Hate or heritage: The battle over monuments to the Confederacy
WASHINGTON D.C. (KUSI) — The battle over Confederate monuments is being waged in cities and communities across the nation.
For many people, these monuments represent one of the darkest chapters in American history, but to others, they are a reminder of this nation’s heritage.
Overnight in Baltimore, a stark reminder that even that which is set in stone can be removed with enough force.
Statues of Confederate generals Robert E. Lee and Stonewall Jackson were among four monuments hauled off into the night on a flatbed truck.
Hours earlier in Birmingham, Alabama, crews put up plywood to obscure a 52-foot obelisk honoring Confederate soldiers and sailors.
All this, just hours after President Trump posed this question:
"I noticed that Stonewall Jackson’s coming down. I wonder is it George Washington next week and is it Thomas Jefferson the week after?
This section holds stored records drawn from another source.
H 1.057 2.658 16.958
H 10.442 2.691 16.975

A slab (C11H33S11W84), relaxed in r2SCAN+rVV10 with the first 42 atoms held:
139
Lattice="12.9382 0 0 -5.9863 11.47 0 0 0 25" pbc="T T F"
W 3.862 0.273 6
W 11.586 0.819 6
W 6.373 1.365 6
W 1.159 1.912 6
W 8.883 2.458 6
W 3.669 3.004 6
W -1.545 3.55 6
W 6.179 4.096 6
W 0.965 4.643 6
W 8.69 5.189 6
W 3.476 5.735 6
W -1.738 6.281 6
W 5.986 6.827 6
W 0.772 7.374 6
W 8.497 7.92 6
W 3.283 8.466 6
W -1.931 9.012 6
W 5.793 9.558 6
W 0.579 10.104 6
W -4.635 10.651 6
W 3.09 11.197 6
W 0 0 8.235
W 7.724 0.546 8.235
W 2.51 1.092 8.235
W 10.235 1.639 8.235
W 5.021 2.185 8.235
W -0.193 2.731 8.235
W 7.531 3.277 8.235
W 2.317 3.823 8.235
W 10.042 4.37 8.235
W 4.828 4.916 8.235
W -0.386 5.462 8.235
W 7.338 6.008 8.235
W 2.124 6.554 8.235
W -3.09 7.101 8.235
W 4.635 7.647 8.235
W -0.579 8.193 8.235
W 7.145 8.739 8.235
W 1.931 9.285 8.235
W -3.283 9.832 8.235
W 4.441 10.378 8.235
W -0.772 10.924 8.235
W 8.873 2.476 10.448
W 6.154 4.089 10.449
W 0.992 4.62 10.442
W 8.472 7.943 10.419
W 5.775 9.584 10.432
W -4.615 10.639 10.419
W 3.873 0.281 10.479
W 11.584 0.82 10.46
W 6.377 1.365 10.479
W 1.167 1.915 10.463
W 3.697 3.004 10.465
W -1.536 3.55 10.538
W 8.696 5.214 10.486
W 3.474 5.734 10.459
W -1.73 6.28 10.481
W 5.963 6.823 10.464
W 0.764 7.373 10.515
W 3.283 8.496 10.487
W -1.94 8.971 10.472
W 0.578 10.081 10.484
W 3.095 11.195 10.515
W -5.933 11.407 12.538
W 7.67 0.551 12.65
W 7.563 3.35 12.598
W 2.331 3.718 12.607
W 7.244 5.983 12.617
W 2.198 6.558 12.624
W 4.676 7.723 12.592
W 7.121 8.761 12.6
W -0.816 10.825 12.577
W 2.558 1.066 12.663
W 10.082 1.725 12.746
W -0.21 2.591 12.741
W 10.089 4.488 12.696
W -0.109 5.298 12.735
W -3.302 7.261 12.696
W -0.608 8.085 12.748
W -3.294 9.883 12.67
W 5.074 2.19 12.815
W 4.823 4.907 12.808
W 4.428 10.455 12.771
W 1.928 9.277 12.853
S -1.752 6.267 14.141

You know, you really do have to ask yourself, where does it stop?"
For Baltimore’s mayor, the answer was simple:
"The Confederacy did not fight to unite this country and we are the United States of America and we should we be focused on how we become a more united, more loving city, state, country," said Mayor Catherine Pugh.
Days after violent protests centered on the Robert E. Lee statue in Charlottesville, government officials in at least nine other states are publicly contemplating the fates of their memorials to the Confederacy.
In Durham, North Carolina, some broke the law and took matters into their own hands.
Three have been arrested and the woman accused of vandalizing the monument, Takiyah Thompson, appeared in court.
Back to President Trump’s question, Washington D.C. is a city named after the first, but not the last slave-owning president and statues of Confederate leaders grace the halls of the capitol building.